Of the material below, the lines to be retyped are those from the line containing "[r²SCAN] HoPtSn [P-62m]: mean" through the line containing "[r2SCAN+U] rhombohedral CoGeF₆", inclusive; reproduce them exactly.
◇ ◇ ◇ ◇ ◇
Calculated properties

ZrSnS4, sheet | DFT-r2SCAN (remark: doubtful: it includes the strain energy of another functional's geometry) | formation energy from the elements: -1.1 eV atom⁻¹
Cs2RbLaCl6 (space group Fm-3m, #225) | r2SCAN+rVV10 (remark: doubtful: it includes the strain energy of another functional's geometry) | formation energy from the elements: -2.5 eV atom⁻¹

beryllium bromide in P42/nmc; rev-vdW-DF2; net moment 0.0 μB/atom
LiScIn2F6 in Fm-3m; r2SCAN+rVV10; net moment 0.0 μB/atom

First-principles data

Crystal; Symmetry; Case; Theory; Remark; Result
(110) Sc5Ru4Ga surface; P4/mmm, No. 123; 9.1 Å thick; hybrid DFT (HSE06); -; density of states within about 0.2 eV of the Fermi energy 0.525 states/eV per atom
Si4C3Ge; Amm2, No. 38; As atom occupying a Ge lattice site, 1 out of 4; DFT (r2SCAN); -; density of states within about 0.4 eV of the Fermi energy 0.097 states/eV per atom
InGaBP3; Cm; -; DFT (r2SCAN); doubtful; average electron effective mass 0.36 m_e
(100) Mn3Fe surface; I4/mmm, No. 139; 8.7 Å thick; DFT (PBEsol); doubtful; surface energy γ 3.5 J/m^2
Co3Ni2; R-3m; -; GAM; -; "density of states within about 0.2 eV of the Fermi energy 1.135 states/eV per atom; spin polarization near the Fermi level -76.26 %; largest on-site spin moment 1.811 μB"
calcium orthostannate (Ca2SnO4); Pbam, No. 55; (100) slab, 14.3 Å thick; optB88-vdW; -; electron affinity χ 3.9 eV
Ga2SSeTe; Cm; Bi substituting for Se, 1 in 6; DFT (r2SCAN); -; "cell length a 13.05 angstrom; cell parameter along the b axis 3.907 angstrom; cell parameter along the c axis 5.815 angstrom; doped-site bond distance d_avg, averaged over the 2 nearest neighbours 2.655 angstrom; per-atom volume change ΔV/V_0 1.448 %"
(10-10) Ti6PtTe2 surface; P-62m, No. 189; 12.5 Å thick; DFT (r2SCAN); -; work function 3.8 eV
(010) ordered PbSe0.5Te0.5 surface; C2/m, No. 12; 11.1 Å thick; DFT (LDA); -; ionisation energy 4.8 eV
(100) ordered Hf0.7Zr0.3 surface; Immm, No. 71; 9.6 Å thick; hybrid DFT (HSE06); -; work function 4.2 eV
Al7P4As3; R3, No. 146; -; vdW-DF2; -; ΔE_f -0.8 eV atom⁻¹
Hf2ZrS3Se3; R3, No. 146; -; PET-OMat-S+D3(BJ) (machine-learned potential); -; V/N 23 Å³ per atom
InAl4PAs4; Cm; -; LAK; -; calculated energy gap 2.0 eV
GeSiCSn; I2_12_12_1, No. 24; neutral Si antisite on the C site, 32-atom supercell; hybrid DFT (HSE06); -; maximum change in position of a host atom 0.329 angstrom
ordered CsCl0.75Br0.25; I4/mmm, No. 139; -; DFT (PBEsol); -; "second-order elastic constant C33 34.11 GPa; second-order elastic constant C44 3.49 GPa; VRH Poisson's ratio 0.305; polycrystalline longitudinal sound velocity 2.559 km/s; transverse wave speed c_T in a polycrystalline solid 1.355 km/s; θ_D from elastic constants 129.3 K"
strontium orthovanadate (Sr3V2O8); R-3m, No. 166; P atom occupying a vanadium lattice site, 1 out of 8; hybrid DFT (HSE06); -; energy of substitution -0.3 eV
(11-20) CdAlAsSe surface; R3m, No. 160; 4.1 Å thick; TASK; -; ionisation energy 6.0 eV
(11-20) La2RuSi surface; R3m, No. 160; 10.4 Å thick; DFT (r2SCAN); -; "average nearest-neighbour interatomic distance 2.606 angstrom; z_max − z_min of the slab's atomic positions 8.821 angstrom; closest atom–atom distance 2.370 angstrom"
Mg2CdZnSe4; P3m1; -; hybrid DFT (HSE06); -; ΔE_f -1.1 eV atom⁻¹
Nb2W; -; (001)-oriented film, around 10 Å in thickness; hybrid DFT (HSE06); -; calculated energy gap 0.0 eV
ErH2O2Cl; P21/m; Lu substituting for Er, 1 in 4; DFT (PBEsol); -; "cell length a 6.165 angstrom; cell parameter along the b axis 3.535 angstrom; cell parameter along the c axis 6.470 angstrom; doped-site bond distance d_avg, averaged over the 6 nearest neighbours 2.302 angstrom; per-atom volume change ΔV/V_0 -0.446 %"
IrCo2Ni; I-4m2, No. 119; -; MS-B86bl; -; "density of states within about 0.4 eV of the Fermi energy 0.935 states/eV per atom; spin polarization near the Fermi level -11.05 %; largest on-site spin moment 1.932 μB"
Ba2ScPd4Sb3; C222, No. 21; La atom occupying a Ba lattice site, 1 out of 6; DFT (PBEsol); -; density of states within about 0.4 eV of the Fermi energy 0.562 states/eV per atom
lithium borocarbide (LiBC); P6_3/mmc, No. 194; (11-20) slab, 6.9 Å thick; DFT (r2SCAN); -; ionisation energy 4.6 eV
◇ ◇ ◇ ◇ ◇
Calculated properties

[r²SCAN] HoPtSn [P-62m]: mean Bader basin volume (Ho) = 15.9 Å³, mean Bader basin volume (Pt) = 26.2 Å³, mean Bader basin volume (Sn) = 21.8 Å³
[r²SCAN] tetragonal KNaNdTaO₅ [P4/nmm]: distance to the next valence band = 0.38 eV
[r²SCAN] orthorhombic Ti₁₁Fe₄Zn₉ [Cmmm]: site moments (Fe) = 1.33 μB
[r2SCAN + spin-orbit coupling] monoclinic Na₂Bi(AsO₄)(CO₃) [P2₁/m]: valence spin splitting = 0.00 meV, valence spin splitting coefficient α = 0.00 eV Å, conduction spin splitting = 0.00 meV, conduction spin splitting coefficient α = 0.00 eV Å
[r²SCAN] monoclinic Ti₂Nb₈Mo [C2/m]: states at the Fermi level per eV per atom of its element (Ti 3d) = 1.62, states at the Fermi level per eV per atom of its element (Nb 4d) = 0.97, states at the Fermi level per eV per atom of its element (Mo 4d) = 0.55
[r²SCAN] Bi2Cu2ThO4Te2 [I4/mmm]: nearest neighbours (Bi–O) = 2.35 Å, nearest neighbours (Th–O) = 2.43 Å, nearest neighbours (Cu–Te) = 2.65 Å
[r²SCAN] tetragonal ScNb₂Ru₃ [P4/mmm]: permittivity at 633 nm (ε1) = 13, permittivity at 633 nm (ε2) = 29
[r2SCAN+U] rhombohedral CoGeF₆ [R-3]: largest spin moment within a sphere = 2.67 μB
◇ ◇ ◇ ◇ ◇
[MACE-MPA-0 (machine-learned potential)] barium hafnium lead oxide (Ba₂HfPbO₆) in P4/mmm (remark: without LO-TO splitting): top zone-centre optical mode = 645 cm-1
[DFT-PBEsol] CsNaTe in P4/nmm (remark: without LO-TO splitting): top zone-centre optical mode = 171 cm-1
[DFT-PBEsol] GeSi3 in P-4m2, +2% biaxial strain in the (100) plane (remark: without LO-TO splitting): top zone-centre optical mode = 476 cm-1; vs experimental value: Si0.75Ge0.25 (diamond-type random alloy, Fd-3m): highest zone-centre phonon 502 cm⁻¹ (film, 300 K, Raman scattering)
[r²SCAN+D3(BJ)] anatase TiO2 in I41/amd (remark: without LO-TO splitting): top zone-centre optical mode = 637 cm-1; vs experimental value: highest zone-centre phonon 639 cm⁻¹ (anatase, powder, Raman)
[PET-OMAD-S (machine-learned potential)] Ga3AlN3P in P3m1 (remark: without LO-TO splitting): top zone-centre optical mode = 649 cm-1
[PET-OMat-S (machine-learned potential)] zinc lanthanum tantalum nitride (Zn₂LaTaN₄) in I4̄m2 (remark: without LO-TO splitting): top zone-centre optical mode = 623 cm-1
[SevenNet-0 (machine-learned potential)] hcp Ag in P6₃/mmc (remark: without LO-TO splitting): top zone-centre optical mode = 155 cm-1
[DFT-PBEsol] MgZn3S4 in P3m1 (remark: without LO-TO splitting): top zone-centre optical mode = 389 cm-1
◇ ◇ ◇ ◇ ◇
» OUTPUT FOR THIS TASK
[r²SCAN] HoPtSn [P-62m]: mean Bader basin volume (Ho) = 15.9 Å³, mean Bader basin volume (Pt) = 26.2 Å³, mean Bader basin volume (Sn) = 21.8 Å³
[r²SCAN] tetragonal KNaNdTaO₅ [P4/nmm]: distance to the next valence band = 0.38 eV
[r²SCAN] orthorhombic Ti₁₁Fe₄Zn₉ [Cmmm]: site moments (Fe) = 1.33 μB
[r2SCAN + spin-orbit coupling] monoclinic Na₂Bi(AsO₄)(CO₃) [P2₁/m]: valence spin splitting = 0.00 meV, valence spin splitting coefficient α = 0.00 eV Å, conduction spin splitting = 0.00 meV, conduction spin splitting coefficient α = 0.00 eV Å
[r²SCAN] monoclinic Ti₂Nb₈Mo [C2/m]: states at the Fermi level per eV per atom of its element (Ti 3d) = 1.62, states at the Fermi level per eV per atom of its element (Nb 4d) = 0.97, states at the Fermi level per eV per atom of its element (Mo 4d) = 0.55
[r²SCAN] Bi2Cu2ThO4Te2 [I4/mmm]: nearest neighbours (Bi–O) = 2.35 Å, nearest neighbours (Th–O) = 2.43 Å, nearest neighbours (Cu–Te) = 2.65 Å
[r²SCAN] tetragonal ScNb₂Ru₃ [P4/mmm]: permittivity at 633 nm (ε1) = 13, permittivity at 633 nm (ε2) = 29
[r2SCAN+U] rhombohedral CoGeF₆ [R-3]: largest spin moment within a sphere = 2.67 μB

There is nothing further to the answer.